Notre-Dame as the Memory of Paris: Hugo, the Historical Novel and Conservation

Zammit, Sarah-Jane

Ngā Pūtahitanga / Crossings: A Joint Conference of SAHANZ and the Australasian UHPH Group

SAHANZ conference proceedings are subject by copyright protections. Please read the Disclaimer and Copyright Notice.

Controversies surrounding the restoration and representation of the narrative and memory of Notre-Dame de Paris are not new. The latest debates remind us that the building has been at the centre of conservation controversies since the nineteenth century. But why is Notre-Dame de Paris central to these debates? The answer appears to lie in its function as a mnemonic device for Paris and the French nation.
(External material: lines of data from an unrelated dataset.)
Computed values

Calculations on Mo6V(0001) surface [R-3m, #166] (6.3 Å thick layer) with SCAN+rVV10 yield a WF of 4.02 eV. Calculations on Rh6Mg2C(111) surface [Fm-3m, #225] (4.5 Å thick layer) with r²SCAN yield a WF of 4.72 eV. Calculations on the (110) surface of Au5CuBi4 [I4] (12.1 Å film) with r²SCAN yield a WF of 4.35 eV. Calculations on a thin film exposing the (110) face of In3Zr5 (film thickness ca. 8 Å, Miller indices {101} in the underlying tetragonal lattice, Sn substitution at the outermost In positions) with r²SCAN yield a WF of 4.03 eV. With HSE12s+SOC, we obtain for CrB-type YGe(110) surface (3.9 Å thick layer) a WF of 2.71 eV. With r2SCAN+rVV10, we obtain for the (101) surface of RuCu2Al3 [P4/mmm] (14.2 Å film) a WF of 4.56 eV. Calculations on trigonal Te(0001) surface (4.0 Å thick layer) with HSEsol (remark: doubtful) yield a WF of 4.29 eV. Experimentally, Te (P3121) has a work function of 4.7 eV (polycrystal, preferred literature value). Calculations on the (010) surface of NbFeGe [Pnma] (3.8 Å film) with HSE12s (remark: doubtful: the cells may be in different spin or electronic states, so their differences needn't come from the stated change) yield a WF of 4.57 eV. With HSE06, we obtain for the (100) surface of Cu8Sn [I4/mmm] (7.8 Å film) a WF of 4.42 eV. Calculations on Pd3La3Ge(010) surface [Imm2, #44] (6.5 Å thick layer) with HSE06 yield a WF of 3.10 eV. Calculations on a sheet of NiTeS [P3m1] (1 layer) with rVV10 (remark: doubtful) yield a WF of 4.53 eV. Calculations on the (311) surface of NbIr3 [Pm-3m] (4.7 Å film) with r²SCAN yield a WF of 4.85 eV. With HSE06, we obtain for ZrHf2C2N(10-10) surface [P-3m1, #164] (11.3 Å thick layer) a WF of 4.54 eV. With HSE06, we obtain for a (001) film of Y5Ir2 (about 7 Å thick, with Cu for the outermost Ir) a WF of 3.15 eV. Calculations on the (110) surface of HfMnIr2 [Fm-3m] (6.7 Å film) with HSE06 yield a WF of 4.56 eV. Calculations on ScTeSe(010) surface [Cmcm, #63] (21.7 Å thick layer) with PBEsol yield a WF of 6.07 eV. Calculations on Sn2CuPdLa(010) surface [P21/m, #11] (11.1 Å thick layer) with PBEsol yield a WF of 4.07 eV. With PBEsol, we obtain for the (11-20) surface of IrRhZn4Si2 [P-6m2] (4.0 Å film) a WF of 4.78 eV. Calculations on Ga2Rh2Ge(10-10) surface [P-3m1, #164] (14.3 Å thick layer) with LDA yield a WF of 4.79 eV. Calculations on a two-dimensional (2D) nanosheet of NbBSe [R-3m, #166] (2 monolayers) with r2SCAN+D3(BJ) (remark: doubtful) yield a WF of 5.08 eV. With r²SCAN, we obtain for WTiN2(11-20) surface [P3m1, #156] (4.6 Å thick layer) a WF of 3.52 eV. Calculations on In5Sr(11-20) surface [P6/mmm, #191] (10.3 Å thick layer) with r2SCAN+SOC yield a WF of 3.60 eV. Calculations on Bi2SnAu2(010) surface [P21/m, #11] (8.6 Å thick layer) with PBEsol yield a WF of 4.14 eV. With PBEsol, we obtain for Hf4CN3(10-10) surface [P-3m1, #164] (10.9 Å thick layer) a WF of 3.48 eV.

1. amorphous indium gallium oxide with an atomic In:Ga ratio of 1:1, Ga atom (bonded to 4 O at 1.82 to 1.96 Å), defect-free, quenched sample 3: r2SCAN meta-GGA (remark: such values missed their lab check; a learned potential made the glass; the sign means little, as η is near 1) ⁷¹Ga quadrupole coupling constant (C_Q) 23.3 MHz, electric-field-gradient (EFG) asymmetry η 0.93
2. amorphous InGaZnO4, Ga atom (with a share of the trapped electrons; neighbours O at 1.86, 1.89 and 1.91 Å; nearest metal Ga at 2.71 Å; 1.53 Å from the defect) at an O vacancy (charge 0; the missing O was bonded to 1 In, 2 Ga and 1 Zn; nearest metals Ga at 1.5 Å, Ga at 1.7 Å, Zn at 2.2 Å, In at 2.4 Å and Ga at 3.5 Å): LAK on r2SCAN geometries (remark: such values missed their lab check; a learned potential made the glass) ⁷¹Ga quadrupole coupling constant (C_Q) -8.8 MHz, electric-field-gradient (EFG) asymmetry η 0.63
3. amorphous Ga₂O₃, Ga atom (bonded to 5 O; 2.53 Å from the defect) at an O vacancy holding one H (charge +1; as H on metal; the missing O was bonded to 3 Ga; nearest metals Ga at 1.7 Å, Ga at 2.5 Å, Ga at 2.6 Å, Ga at 3.6 Å and Ga at 3.6 Å): HSE06 on r2SCAN geometries (remark: such values missed their lab check; a learned potential made the glass; includes a lasting rearrangement of the glass) ⁷¹Ga quadrupole coupling constant (C_Q) 25.2 MHz
4. a-In–Ga–Zn–O with cation ratio In:Ga:Zn = 1:3:2, Ga atom (bonded to 4 O; 2.63 Å from the defect) at an O vacancy holding one H (charge -1; as H on metal; the missing O was bonded to 1 In and 3 Ga; nearest metals Ga at 1.8 Å, Ga at 2.2 Å, In at 2.2 Å, Ga at 2.4 Å and Ga at 3.0 Å): HSE06 on r2SCAN geometries (remark: such values missed their lab check; a learned potential made the glass; metals trap two of the electrons, and in HSE06 such forms are almost never as stable as charge +1; includes a lasting rearrangement of the glass) ⁷¹Ga quadrupole coupling constant (C_Q) 14.9 MHz
5. a-In–Ga–Zn–O with cation ratio In:Ga:Zn = 1:3:6, Ga atom (bonded to 4 O; 3.18 Å from the defect) at interstitial H (charge -1; as H on metal; nearest metals Zn at 1.7 Å, In at 1.9 Å, Zn at 2.8 Å, Zn at 2.9 Å and Zn at 3.2 Å): HSE06 on r2SCAN geometries (remark: such values missed their lab check; a learned potential made the glass; usually not the lowest form at this charge) ⁷¹Ga quadrupole coupling constant (C_Q) -9.3 MHz
6. amorphous indium gallium oxide with an atomic In:Ga ratio of 1:5, Ga atom (bonded to 4 O at 1.79 to 1.90 Å), defect-free, quenched sample 1: r2SCAN meta-GGA (remark: such values missed their lab check; a learned potential made the glass) ⁷¹Ga quadrupole coupling constant (C_Q) -22.8 MHz, electric-field-gradient (EFG) asymmetry η 0.40
7. a-In–Ga–Zn–O with cation ratio In:Ga:Zn = 2:2:1, Ga atom (bonded to 5 O; 3.93 Å from the defect) at interstitial H (charge -1; as H on metal; nearest metals Zn at 1.6 Å, In at 1.9 Å, In at 3.0 Å, Zn at 3.3 Å and Zn at 3.3 Å): LAK on r2SCAN geometries (remark: such values missed their lab check; a learned potential made the glass; usually not the lowest form at this charge; includes a lasting rearrangement of the glass) ⁷¹Ga quadrupole coupling constant (C_Q) -5.1 MHz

TiCu2Ga (P4/mmm) was studied in RPA@r²SCAN, where its energy relative to the Fm-3m phase equals 113.3 meV per atom. Within GGA-PBEsol, ZrGe (F-43m, #216) is found to have an energy relative to the Fm-3m phase of 1106 meV per atom. Li2O (P42/mnm) (started as Pnnm) was studied in DFT-LDA (remark: doubtful: it includes the strain energy of another functional's geometry), where its energy relative to the Fm-3m phase equals 78.53 meV per atom. Within M06-SX, HfPd2Al (I4/mmm, #139) (remark: doubtful: it includes the strain energy of another functional's geometry) is found to have an energy relative to the Fm-3m phase of 1.49 meV per atom. Within PBEsol+SOC, Ba2AuAs (R3m, #160) (remark: doubtful: it includes the strain energy of another functional's geometry) is found to have an energy relative to the Fm-3m phase of 113.4 meV per atom. anticotunnite Mg2Ge was studied in AM05 (remark: doubtful: it includes the strain energy of another functional's geometry), where its energy relative to the Fm-3m phase equals 22.91 meV per atom. Within PET-OMat-S (machine-learned potential), IrGe2 (P6/mmm, #191) is found to have an energy relative to the Fm-3m phase of 688.1 meV per atom. Within HSE, HfGe (P63/mmc, #194) (started as NiAs type) (remark: doubtful: it includes the strain energy of another functional's geometry) is found to have an energy relative to the Fm-3m phase of 112.3 meV per atom. Within r²SCAN, Ba2AuP (R-3m) is found to have an energy relative to the Fm-3m phase of 9.16 meV per atom. Within WC, Y2ZnAl (Imm2, #44) (remark: doubtful: it includes the strain energy of another functional's geometry) is found to have an energy relative to the Fm-3m phase of 71.53 meV per atom. Mg2AuAg (Fm-3m) (started as I4/mmm) was studied in HSE (remark: doubtful: it includes the strain energy of another functional's geometry), where its energy relative to the Fm-3m phase equals 2.51 meV per atom. Sr2AuP (R3m, #160) was studied in WC, where its energy relative to the Fm-3m phase equals 138.9 meV per atom. Within HSE, MgScAu2 (P4/mmm) (remark: doubtful: it includes the strain energy of another functional's geometry) is found to have an energy relative to the Fm-3m phase of 23.40 meV per atom. Within SevenNet-l3i5 (machine-learned potential), Rb2O (P63/mmc, #194) is found to have an energy relative to the Fm-3m phase of -16.26 meV per atom. Sr2AuSb (Amm2) was studied in AM05, where its energy relative to the Fm-3m phase equals 37.69 meV per atom. MgNi2In (P63/mmc, #194) was studied in HSE03 (remark: doubtful: it includes the strain energy of another functional's geometry), where its energy relative to the Fm-3m phase equals 64.37 meV per atom. NbW3 (P4/mmm, #123) was studied in HSE (remark: doubtful: it includes the strain energy of another functional's geometry), where its energy relative to the Fm-3m phase equals 5.97 meV per atom.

DFT results

With r²SCAN on r²SCAN+rVV10 geometries, we obtain for a t-HfO₂ (101) slab in vacuum (P42/nmc, 5 cation layers) (reference cell for hkl: 3.6 × 3.6 × 5.2 Å, adsorbate loading per face: 3 NH₃ per 45 Å²) (remark: not checked against measurements; it may have no barrier to the lower form; sensitive to the arrangement of H; only metastable) a magnitude of the vacuum-level offset between the two faces of 0.00 eV.

Calculations on an unsupported 4-cation-layer (100) slab cleaved from ferroelectric o-ZrO₂ (Pca21) (c as the polar axis, uptake of 2 H₂O per surface in a 26 Å² cell) with HSE06 on r²SCAN+rVV10 geometries (remark: not checked against measurements; sensitive to the arrangement of H) yield a magnitude of the vacuum-level offset between the two faces of 0.01 eV and an ionization energy shift with respect to the bare film (referenced to the bulk band edge, average of both faces) of -1.63 eV.

Calculations on an unsupported 6-cation-layer (010) slab cleaved from ferroelectric o-Hf₀.₅Zr₀.₅O₂ (Pca21) (P ∥ c, alternating Hf/Zr planes, 1 HCl(ads)/27 Å² on each face) with HSE06 on r²SCAN+rVV10 geometries (remark: not checked against measurements; sensitive to the arrangement of H) yield a magnitude of the vacuum-level offset between the two faces of 0.00 eV and an ionization energy shift with respect to the bare film (referenced to the bulk band edge, average of both faces) of 0.57 eV.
compound  space group  system  theory  remark  result
WSiGe  P3_212  (0001) surface plane, 4.5 Å film  LDA  doubtful  work function 4.77 eV
NbTa3O10  Pm  -  PBEsol  -  ρ 5.435 g cm⁻³; mean NN distance 1.860 Å; lattice constant a 5.690 Å; length of lattice vector b 3.566 Å; c lattice constant 11.98 Å; conventional unit-cell parameter β 90.03 deg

This paper focuses on the four literary pieces published by Victor Hugo in the period between 1823 and 1832 – ‘Le Bande Noir’ (‘The Black Band’), ‘Note sur la Destruction des Monuments en France’ (‘Note on the Destruction of Monuments in France’), ‘Guerre aux Démolisseurs!’ (‘War on the Demolishers!’) and Notre-Dame de Paris (also known as The Hunchback of Notre-Dame). Through an analysis of these four texts, the paper will attempt to understand Hugo’s convictions about the role of buildings – especially Notre-Dame de Paris – in establishing the memory of the city and the nation, and how these in turn underpinned his arguments for conservation.

Whilst these texts were all written in a period before the development of key contemporary concepts in the psychology and neuroscience of memory, this paper nevertheless uses the concepts of memory, imagination and Mental Time Travel to try to understand the kind of memory work that the Cathedral performs, and that Hugo suggests it performs in his writing. By examining how Hugo’s literature augmented and engaged the reader’s memory and imagination of the past, this paper will explain how Hugo romanticised the idea that the building was a witness to history. The paper ultimately argues that Hugo positioned Notre-Dame de Paris not only as the centrepiece in his own fiction, but as a beacon of memory for Paris and France, and as such the building came to represent Paris, and indeed the nation as a whole.